INSTRUCTIONS FOR THE TASK —
Using the text on LyriFont, reply to the following:
1. Into which folder should the songs to be used be copied?
2. Below what highest prediction value does the system opt to get the genre with Spotify?
3. Which music genre dataset was used to build the classifier?

SELECTED EXTRACT —
LYRIFONT is a project that transforms the way we experience lyrics by dynamically changing their font, based on the genre and the features of the song.
Its applications extend far beyond a mere aesthetic upgrade. By harmonizing lyrics with music in this way, we enhance the overall listening experience.
Whether you're a casual music enthusiast or a passionate lyricist, our project adds an extra layer of engagement and creativity to the auditory and visual aspects of music. Imagine incorporating LyriFont into music streaming platforms, live performances, or even educational tools. This technology has the potential to let users perceive and interact with song lyrics in a new way, bridging the gap between auditory and visual sensations.
Copy all the songs you want to use into the "Songs" folder.
Insert your personal Spotipy client id and client secret and Hugging Face api key in config.py script.
Lyrifont.py then needs to be run. Once that the system is correctly listening on the localhost server and is waiting for osc messages, Lyrifont.pde can be run as well.
!!! The selected song won't be loaded correctly if its name doesn't have the format "artistName - songName" and it's not an mp3 file !!!
Lyrifont is mainly implemented in Python and Processing languages. It is organized in two main files:
-
Lyrifont.py, that is devoted to retrieve the lyrics of the selected song and to predict the genre and the associated font by pre-trained NN models. Moreover, it generates images starting from the key words of the current lyrics.
-
Lyrifont.pde, that is instead used for the realization of the visual part. It is responsible for displaying the lyrics and the generated images and for all the graphics effects in the background, such that the coloured dots on the sides or the interactive visual blobs. Furthermore, all the visual elements are dinamically connected with the audio features of the song that is played.
The two files communicates through OSC messages. From the Processing side the song metadata is sent, while the Python script sends back the song lyrics and the images generated from the keywords of the lyrics itself.
The lyrics are retrieved by using syncedlyrics Python library that gets them from many providers such as Musixmatch, Deezer, Lrclib and many others.
The genre of the song is predicted by a NN pre-trained. If the highest prediction value is lower than 0.85, the systems opts to get the genre with Spotify.
The font is predicted by a NN pre-trained.
Both Genre Recognition and Sub-Font Genre Association Classifiers code is present in the second branch of this repository.
The image are generated by using Stable Diffusion a famous latent text-to-image diffusion model capable of generating photo-realistic images given any text input.
Music has been treaten as time-series data by extracting the Mel-frequency cepstral coefficients. As a result, LSTM type model has been used as it is more suitable for time series data. GZTAN music genre dataset has been used to build the classifier.
The model's performance had enough high accuracy (80-90%).

GIVEN ENTRIES —
DFT results

MgPSe<sub>3</sub> (space group R-3), 2D sheet, 2-layer / HSE06+D3 / energy of cleavage 0.2 J/m²
Sb<sub>2</sub>SeTe<sub>2</sub> (space group P-1), 2D sheet, 2-layer / r²SCAN+D3(BJ) / energy of cleavage 0.3 J/m²
RhPoBr (space group C2/m), 2D sheet, 3-layer / PET-MAD-S 1.6+D3(BJ) (machine-learned potential) / energy of cleavage 0.5 J/m²
Hf<sub>3</sub>Se<sub>2</sub> (space group I4/mmm), 2D sheet, 3-layer / optB88-vdW / energy of cleavage 0.5 J/m²
Sb<sub>6</sub>S<sub>4</sub>Te<sub>5</sub> (space group C2/m), 2D sheet, 2-layer / rVV10 / energy of cleavage 0.4 J/m²
MoSSe (space group R3m), sheet, 1 layer / HSE06+D3 / energy of cleavage 0.3 J/m²
InGaSSe (space group P3m1), 2D sheet, 1-layer-thick film / HSE06+D3 / energy of cleavage 0.2 J/m²
WMoSeTe<sub>3</sub> (space group Pmn2<sub>1</sub>), 2D sheet, 2-layer / r²SCAN+rVV10 / energy of cleavage 0.4 J/m²
InRhBr6 (space group C2), sheet, 2 layers / HSE06+D3 / energy of cleavage 0.2 J/m²
ZrPtSSe<sub>3</sub> (space group Pm), 2D sheet, 1-layer-thick film / PET-OMAD-S+D3(BJ) (machine-learned potential) / energy of cleavage 0.8 J/m²
HfZrS<sub>2</sub>Te<sub>2</sub> (space group C2/m), 2D sheet, 3-layer / rVV10 / energy of cleavage 0.4 J/m²
N<sub>2</sub>S<sub>3</sub>Cl<sub>2</sub> (space group P2<sub>1</sub>), 2D sheet, 2-layer / HSE06+D3 / energy of cleavage 0.2 J/m²
PtPd<sub>2</sub>Te<sub>3</sub>Se<sub>3</sub> (space group R3), 2D sheet, 2-layer / rVV10 / energy of cleavage 0.8 J/m²
AuInTe2 (space group Pccm), sheet, 2 layers / r²SCAN+D3(BJ) / energy of cleavage 0.3 J/m²
ScInTe3 (space group Cmc21), sheet, 2 layers / r²SCAN+rVV10 / energy of cleavage 0.3 J/m²
CaC12 (space group P6/mmm), sheet, 3 layers / rev-vdW-DF2 / energy of cleavage 0.5 J/m²
Ni2TeSe3 (space group R-3m), sheet, 1 layer / optPBE-vdW / energy of cleavage 0.4 J/m²
C<sub>3</sub>N<sub>2</sub>H<sub>4</sub>I (space group C2/m), 2D sheet, 1-layer-thick film / HSE06+D3 / energy of cleavage 0.2 J/m²
Sn<sub>2</sub>ZnO<sub>3</sub> (space group Pmmn), 2D sheet, 2-layer / LDA / energy of cleavage 0.3 J/m²
TlCuS (space group P4/nmm), 2D sheet, 2-layer / r²SCAN+rVV10 / energy of cleavage 0.5 J/m²
La<sub>2</sub>GeI<sub>2</sub> (space group R-3m), 2D sheet, 2-layer / rVV10 / energy of cleavage 0.3 J/m²
HfTaTi<sub>2</sub>Se<sub>8</sub> (space group Cm), 2D sheet, 2-layer / r²SCAN+D3(BJ) / energy of cleavage 0.4 J/m²
TaWMoSe<sub>6</sub> (space group Cm), 2D sheet, 1-layer-thick film / r²SCAN+D3(BJ) / energy of cleavage 0.5 J/m²
MoVS4 (space group C2/m), sheet, 1 layer / rev-vdW-DF2 / energy of cleavage 0.4 J/m²
HfS<sub>2</sub>Br<sub>2</sub> (space group C2/m), 2D sheet, 1-layer-thick film / HSE06+D3 / energy of cleavage 0.2 J/m²
TaMoReSe<sub>6</sub> (space group Cm), 2D sheet, 3-layer / PET-OMAD-S+D3(BJ) (machine-learned potential) / energy of cleavage 0.9 J/m²
WSTe (space group Pmma), 2D sheet, 1-layer-thick film / PET-OMAD-S+D3(BJ) (machine-learned potential) / energy of cleavage 0.9 J/m²
HgB2C8N8 (space group P-3m1), sheet, 2 layers / MACE-MPA-0+D3(BJ) (machine-learned potential) / energy of cleavage 0.5 J/m²
ZrS<sub>3</sub> (space group P2<sub>1</sub>/m), 2D sheet, 1-layer-thick film / r²SCAN+D3(BJ)-ATM / energy of cleavage 0.3 J/m²
GeTe (space group R-3m), 2D sheet, 3-layer / rVV10 / energy of cleavage 0.4 J/m²
HfMo<sub>2</sub>O<sub>8</sub> (space group P-3m1), 2D sheet, 2-layer / rev-vdW-DF2 / energy of cleavage 0.4 J/m²
Mo2SSeTe2 (space group Cm), sheet, 2 layers / rVV10 / energy of cleavage 0.5 J/m²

ANSWER BOX —
1. The "Songs" folder.
2. 0.85.
3. The GZTAN music genre dataset.